Noting also that we're getting a couple of the parameters giving warnings on Test_Job_Auto_Gen as called from AQA_Test_Pipeline which will likely require some sort of manual remediation:

(I've had 3100 of those lines from Test_Job_Auto_Gen in the last two hours since I kicked off those jobs in the previous comment)

smlambert commented 7 months ago

FYI, TEST_JOB_NAME only applies to AQA_Test_Pipeline, there is no parameter of that name used in the generated jobs (nor do we want their to be).

smlambert commented 7 months ago

Similarly I'm unclear if we have a way to regen the various Grinder variants (although almost all of those in the twisty earlier were grinder_sandbox_iteration_2

I have been slowly removing grinder variants especially if they were last run 1 yr or more ago

sxa commented 7 months ago

FYI, TEST_JOB_NAME only applies to AQA_Test_Pipeline, there is no parameter of that name used in the generated jobs (nor do we want their to be).

Makes sense, although the warning would suggest that AQA_Test_pipeline is trying to pass that parametr down to Test_Job_Auto_Gen somwhere.

smlambert commented 7 months ago

Makes sense, although the warning would suggest that AQA_Test_pipeline is trying to pass that parametr down to Test_Job_Auto_Gen somwhere.

The code cycles through all parameters and passes them down (with some exceptions at https://github.com/adoptium/aqa-tests/blob/master/buildenv/jenkins/aqaTestPipeline.groovy#L110-L114). It can be added to the set of exceptions that are not added to childParams so that when the downstreamJob is created (at https://github.com/adoptium/aqa-tests/blob/master/buildenv/jenkins/aqaTestPipeline.groovy#L147), the content of childParams is without it.

sxa commented 7 months ago

Deep dive into one of them (Corretto JDK8 sanity/system) for reference. There are only 13 entries relating to test skipped parameters today so far, and 8 of them are from different parameters on this job so yesterday's regens appear to have made quite a big difference.

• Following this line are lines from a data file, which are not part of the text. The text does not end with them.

Relaxed surfaces of La3Ni6Si2 (Im-3m)

Miller indices refer to the conventional cell with roughly a = 9.1 Å. A slab's termination, or an adsorbate's site, needn't be the most stable one. Unless it was free, the lattice is the bulk crystal's, which may come from another functional.

A (110) slab (12 La, 24 Ni and 8 Si atoms), relaxed in r2SCAN with the first 15 atoms held:
44
Lattice="7.7785 0 0 -2.5928 7.3336 0 0 0 26.5221" pbc="T T F"
Si 1.296 1.833 10.996
Si 3.889 5.5 10.996
Ni 2.593 3.667 12.014
Ni 3.424 1.211 12.074
Ni 0 3.632 12.074
Ni 5.186 3.702 12.074
Ni 1.762 6.123 12.074
La 6.292 1.051 12.351
La -1.107 6.283 12.351
Si 3.889 0 14.171
La 1.486 2.102 14.171
Ni 4.354 2.421 14.171
Si -1.296 3.667 14.171
Ni 0.831 4.912 14.171
La 3.7 5.232 14.171
La 1.075 1.52 7.663
La 4.111 5.814 7.663
Si 3.889 0 7.976
Si -1.296 3.667 7.976
Ni 6.016 1.246 8.167
Ni -0.83 6.087 8.167
La 4.059 2.63 9.579
La 1.127 4.704 9.579
Ni 0 0 9.818
Ni 2.593 0.133 9.978
Ni -0.739 2.489 9.978
Ni 5.925 4.845 9.978
Ni 2.593 7.201 9.978
La 6.283 1.058 15.907
La -1.097 6.276 15.907
Ni 3.497 1.331 16.305
Ni 5.096 3.593 16.305
Ni 0.09 3.741 16.305
Ni 1.689 6.002 16.305
Ni 2.593 3.667 16.652
Si 1.319 1.865 17.53
Si 3.867 5.469 17.53
Ni 5.21 0.047 18.09
Ni 6.878 2.406 18.09
Ni -1.692 4.927 18.09
Ni -0.024 7.286 18.09
Ni 0 0 18.189
La 4.24 2.502 18.866
La 0.946 4.832 18.866

A (110) slab with C added as an adsorbate (1 C, 12 La, 24 Ni and 8 Si atoms), relaxed in r2SCAN with the first 22 atoms held:
45
Lattice="7.7785 0 0 -2.5928 7.3336 0 0 0 26.5221" pbc="T T F"
La 1.075 1.52 6.413
La 4.111 5.814 6.413
Si 3.889 0 6.726
Si -1.296 3.667 6.726
Ni 6.016 1.246 6.917
Ni -0.83 6.087 6.917
La 4.059 2.63 8.329
La 1.127 4.704 8.329
Ni 0 0 8.568
Ni 2.593 0.133 8.728
Ni -0.739 2.489 8.728
Ni 5.925 4.845 8.728
Ni 2.593 7.201 8.728
Si 1.296 1.833 9.746
Si 3.889 5.5 9.746
Ni 3.424 1.211 10.824
Ni 0 3.632 10.824
Ni 2.593 3.667 10.764
Ni 5.186 3.702 10.824
Ni 1.762 6.123 10.824
La 6.292 1.051 11.101
La -1.107 6.283 11.101
Ni 4.366 2.413 12.837
Si 3.873 0.004 12.942
Si 6.473 3.681 12.942
Ni 0.808 4.929 12.851
La 1.525 2.151 12.964
La 3.666 5.179 12.964
La 6.319 1.032 14.631
La -1.064 6.252 14.729
Ni 0.117 3.728 15.009
Ni 1.71 5.98 15.009
Ni 3.542 1.328 15.061
Ni 5.114 3.551 15.061
Ni 2.622 3.646 15.383
Si 1.311 1.899 16.23
Si 3.833 5.465 16.23
Ni 5.199 0.051 16.818
Ni 6.871 2.415 16.818
Ni 2.637 0.209 17.045
Ni 5.867 4.778 17.045
Ni -2.507 7.273 17.118
C -1.048 6.242 17.615
La 4.29 2.466 17.725
La 1.036 4.768 17.673

A (110) slab (12 La, 24 Ni and 8 Si atoms), relaxed in r2SCAN with the first 22 atoms held:
44
Lattice="7.7785 0 0 -2.5928 7.3336 0 0 0 26.5221" pbc="T T F"
La 1.075 1.52 6.413
La 4.111 5.814 6.413
Si 3.889 0 6.726
Si -1.296 3.667 6.726
Ni 6.016 1.246 6.917
Ni -0.83 6.087 6.917
La 4.059 2.63 8.329
La 1.127 4.704 8.329
Ni 0 0 8.568
Ni 2.593 0.133 8.728
Ni -0.739 2.489 8.728
Ni 5.925 4.845 8.728
Ni 2.593 7.201 8.728
Si 1.296 1.833 9.746
Si 3.889 5.5 9.746
Ni 3.424 1.211 10.824
Ni 0 3.632 10.824
Ni 2.593 3.667 10.764
Ni 5.186 3.702 10.824
Ni 1.762 6.123 10.824
La 6.292 1.051 11.101
La -1.107 6.283 11.101
Ni 4.36 2.417 12.814
Ni 0.822 4.919 12.84
Si 3.887 -0.001 12.931
Si -1.297 3.67 12.931
La 1.536 2.169 12.978
La 3.653 5.163 12.978
La 6.284 1.057 14.637
La -1.101 6.279 14.662
Ni 3.521 1.365 15.029
Ni 5.072 3.559 15.029
Ni 0.103 3.77 15.061
Ni 1.666 5.98 15.061
Ni 2.587 3.671 15.509
Si 1.307 1.866 16.312
Si 3.862 5.48 16.312
Ni 2.617 0.005 16.821
Ni 5.211 0.05 16.828
Ni 6.876 2.404 16.828
Ni 6.054 4.865 16.821
Ni -2.579 7.324 16.946
La 4.251 2.495 17.637
La 0.898 4.865 17.632

A (110) slab with O added as an adsorbate (12 La, 24 Ni, 1 O and 8 Si atoms), relaxed in r2SCAN with the first 22 atoms held:
45
Lattice="7.7785 0 0 -2.5928 7.3336 0 0 0 26.5221" pbc="T T F"
La 4.24 2.502 6.406
La 0.946 4.832 6.406
Ni 0 0 7.083
Ni 5.21 0.047 7.182
Ni 6.878 2.406 7.182
Ni -1.692 4.927 7.182
Ni -0.024 7.286 7.182
Si 1.319 1.865 7.742
Si 3.867 5.469 7.742
Ni 2.593 3.667 8.62
Ni 3.497 1.331 8.967
Ni 5.096 3.593 8.967
Ni 0.09 3.741 8.967
Ni 1.689 6.002 8.967
La 6.283 1.058 9.365
La -1.097 6.276 9.365
Si 3.889 0 11.101
La 1.486 2.102 11.101
Ni 4.354 2.421 11.101
Si -1.296 3.667 11.101
Ni 0.831 4.912 11.101
La 3.7 5.232 11.101
La 6.275 1.063 12.974
La -1.089 6.27 12.974
Ni 3.41 1.239 13.157
Ni 0.032 3.628 13.157
Ni 5.154 3.706 13.157
Ni 1.776 6.095 13.157
Ni 2.593 3.667 13.27
Si 1.29 1.824 14.269
Si 3.896 5.51 14.269
Ni 2.578 0.207 15.357
Ni -0.665 2.5 15.357
Ni 5.85 4.834 15.357
Ni 2.607 7.127 15.357
Ni 0 0 15.539
La 4.079 2.616 15.689
La 1.107 4.717 15.689
Ni 6.002 1.256 17.115
Ni -0.817 6.078 17.115
Si 3.889 0 17.334
Si -1.296 3.667 17.334
O 2.593 3.667 17.292
La 1.219 1.723 17.689
La 3.967 5.61 17.689

A (110) slab (12 La, 24 Ni and 8 Si atoms), relaxed in r2SCAN with the first 22 atoms held:
44
Lattice="7.7785 0 0 -2.5928 7.3336 0 0 0 26.5221" pbc="T T F"
La 4.24 2.502 6.406
La 0.946 4.832 6.406
Ni 0 0 7.083
Ni 5.21 0.047 7.182
Ni 6.878 2.406 7.182
Ni -1.692 4.927 7.182
Ni -0.024 7.286 7.182
Si 1.319 1.865 7.742
Si 3.867 5.469 7.742
Ni 2.593 3.667 8.62
Ni 3.497 1.331 8.967
Ni 5.096 3.593 8.967
Ni 0.09 3.741 8.967
Ni 1.689 6.002 8.967
La 6.283 1.058 9.365
La -1.097 6.276 9.365
Si 3.889 0 11.101
La 1.486 2.102 11.101
Ni 4.354 2.421 11.101
Si -1.296 3.667 11.101
Ni 0.831 4.912 11.101
La 3.7 5.232 11.101
La 6.274 1.064 12.948
La -1.088 6.27 12.948
Ni 3.421 1.249 13.167
Ni 0.037 3.641 13.167
Ni 5.148 3.692 13.167
Ni 1.765 6.085 13.167
Ni 2.593 3.667 13.267
Si 1.316 1.861 14.321
Si 3.87 5.473 14.321
Ni 2.603 0.142 15.286
Ni -0.734 2.501 15.286
Ni 5.92 4.832 15.286
Ni 2.583 7.192 15.286
Ni 0 0 15.454
La 4.06 2.63 15.713
La 1.126 4.704 15.713
Ni 6.027 1.239 17.088
Ni -0.841 6.095 17.088
Si 3.889 0 17.299
Si -1.296 3.667 17.299
La 1.076 1.521 17.609
La 4.11 5.812 17.609

Relaxed structures: Fd-3m Ge(110) on C2/c ZrMo2O8(001)

2 cells of Ge(110) on 1 of ZrMo2O8(001), with [1-12] along [1-10]; the film is strained by +1.4% and −1.9% in the plane and +0.0% along its normal. The learned potential PET-MAD placed the film on the substrate, for up to three pairs of terminations. DFT then relaxed up to 6 Å on each side of the interface, with the rest of the substrate held and the rest of the film rigid, and the same atoms of each slab alone.

The interface (Ge44H4Mo12O48Zr6), relaxed in r2SCAN+rVV10:
114
Lattice="6.9537 0 0 2.5202 6.481 0 0 0 56" pbc="T T F"
O 4.474 0.001 7.454
O 7.08 1.477 7.622
O 8.525 4.081 8.24
O 5.857 3.843 8.406
O 4.037 5.753 8.425
Mo 7.239 2.905 8.721
Zr 8.943 6.142 8.69
Mo 5.728 6.415 8.7
O 2.803 1.538 9.079
O 6.605 1.325 9.94
O 7.09 5.941 9.893
O 7.4 3.368 10.673
O 2.419 5.29 10.712
O 3.978 3.043 11.309
O 5.205 5.462 11.5
Mo 6.64 1.821 11.83
Mo 3.69 4.602 11.867
Zr 7.308 5.13 11.862
O 5.271 0.741 12.127
O 0.993 0.944 12.428
O 6.466 3.333 12.917
O 2.004 4.552 13.03
O 4.188 4.441 13.805
O 6.68 5.66 13.918
O 2.688 1.522 14.468
O 5.378 1.754 14.739
Mo 2.485 4.364 14.946
Mo 4.015 0.654 15.044
Zr 5.841 3.804 14.995
O 7.919 3.492 15.25
O 9.11 5.916 15.522
O 3.807 3.694 16.071
O 5.846 5.575 16.184
O 4.014 1.17 16.959
O 6.053 3.051 17.072
O 0.75 0.829 17.622
O 1.94 3.253 17.893
Zr 4.019 2.941 18.149
Mo 5.845 6.091 18.1
Mo 7.375 2.381 18.198
O 4.482 4.991 18.404
O 7.172 5.223 18.676
O 3.18 1.085 19.225
O 5.671 2.304 19.338
O 0.902 2.193 20.114
O 3.394 3.412 20.227
O 8.884 5.809 20.589
Mo 6.138 2.151 21.241
O 4.579 5.984 21.159
Zr 2.559 1.555 21.345
Mo 3.165 4.911 21.299
O 4.633 1.276 21.623
O 5.865 3.7 21.838
O 7.469 1.509 22.369
O 2.551 3.34 22.439
O 2.835 5.527 23.187
O 2.658 0.722 23.582
O 5.588 0.972 24.339
Mo 2.327 3.993 24.313
Zr 0.811 0.778 24.362
O 7.763 3.2 24.577
O 3.679 2.86 24.746
Mo 4.02 1.022 25.069
O 2.787 5.455 25.644
O 6.336 5.697 25.772
O 1.978 1.276 26.011
Ge 5.573 2.131 27.084
Ge 5.731 4.662 27.127
Ge 3.43 5.402 27.407
Ge 0.935 1.307 27.54
Ge 4.553 1.44 29.233
Ge 6.855 5.464 29.2
Ge 2.153 4.566 29.289
Ge 2.228 2.173 29.377
Ge 5.722 4.637 31.233
Ge 3.408 5.412 31.243
Ge 0.981 1.357 31.298
Ge 5.651 2.197 31.272
Ge 4.465 1.381 33.257
Ge 2.161 2.183 33.256
Ge 2.248 4.622 33.257
Ge 6.898 5.423 33.256
Ge 0.988 1.381 35.258
Ge 5.638 2.183 35.257
Ge 5.725 4.622 35.258
Ge 3.421 5.423 35.257
Ge 4.465 1.381 37.258
Ge 2.161 2.183 37.258
Ge 2.248 4.622 37.258
Ge 6.898 5.423 37.258
Ge 0.988 1.381 39.259
Ge 5.638 2.183 39.259
Ge 5.725 4.622 39.259
Ge 3.421 5.423 39.259
Ge 4.465 1.381 41.26
Ge 2.161 2.183 41.259
Ge 2.248 4.622 41.26
Ge 6.898 5.423 41.259
Ge 0.994 1.377 43.258
Ge 5.642 2.178 43.257
Ge 5.731 4.617 43.258
Ge 3.425 5.418 43.257
Ge 4.472 1.373 45.256
Ge 2.169 2.175 45.258
Ge 2.255 4.613 45.256
Ge 6.906 5.415 45.258
Ge 0.981 1.36 47.223
Ge 5.665 2.185 47.22
Ge 5.718 4.6 47.223
Ge 3.448 5.425 47.22
H 4.927 1.682 48.474
H 1.718 1.862 48.478
H 2.71 4.923 48.474
H 6.455 5.103 48.478

The strained slab of Fd-3m Ge(110) alone (Ge44H4), relaxed in r2SCAN+rVV10:
48
Lattice="6.9537 0 0 2.5202 6.481 0 0 0 35.84" pbc="T T F"
Ge 5.33 1.946 7.157
Ge 3.114 5.187 7.157
Ge 0.496 1.018 7.969
Ge 5.233 4.258 7.969
Ge 4.395 1.311 9.417
Ge 2.179 4.552 9.416
Ge 2.063 2.094 9.469
Ge 6.8 5.334 9.47
Ge 0.88 1.286 11.489
Ge 5.518 2.08 11.466
Ge 5.617 4.526 11.489
Ge 3.302 5.321 11.466
Ge 4.361 1.292 13.485
Ge 2.057 2.093 13.484
Ge 2.144 4.532 13.485
Ge 6.794 5.334 13.484
Ge 0.884 1.292 15.485
Ge 5.534 2.093 15.485
Ge 5.621 4.532 15.485
Ge 3.317 5.334 15.485
Ge 4.361 1.292 17.486
Ge 2.057 2.093 17.486
Ge 2.144 4.532 17.486
Ge 6.794 5.334 17.486
Ge 0.884 1.292 19.487
Ge 5.534 2.093 19.486
Ge 5.621 4.532 19.487
Ge 3.317 5.334 19.486
Ge 4.361 1.292 21.488
Ge 2.057 2.093 21.487
Ge 2.144 4.532 21.488
Ge 6.794 5.334 21.487
Ge 0.89 1.287 23.486
Ge 5.538 2.088 23.485
Ge 5.628 4.528 23.486
Ge 3.321 5.329 23.485
Ge 4.368 1.283 25.484
Ge 2.065 2.085 25.486
Ge 2.151 4.524 25.484
Ge 6.802 5.326 25.486
Ge 5.561 2.095 27.448
Ge 3.344 5.336 27.448
Ge 0.877 1.27 27.451
Ge 5.614 4.511 27.451
H 4.823 1.593 28.702
H 1.614 1.773 28.706
H 2.606 4.833 28.702
H 6.351 5.013 28.706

sxa commented 6 months ago

I have been slowly removing grinder variants especially if they were last run 1 yr or more ago

@smlambert Can "suffixed" jobs like https://ci.adoptium.net/job/Test_openjdk11_hs_sanity.external_s390x_linux_system-test/ be removed too? The ones I've looked at today seem to be ones that haven't been run in nearly 3 years so I guess they were likely generated as some sort of experiment and are no longer required.

I don't want to be deleting them myself though - would rather someone from the test side with knowledge of the particular jobs that should be in scope was able to handle it.

smlambert commented 6 months ago

I have a script that will look for jobs that have not been run in XX number of months, and optionally delete them if 'deleteJobs' parameter equals true. I think we should run such a job occasionally on the server to cull old, not-used jobs. I will do a pass in the coming weeks.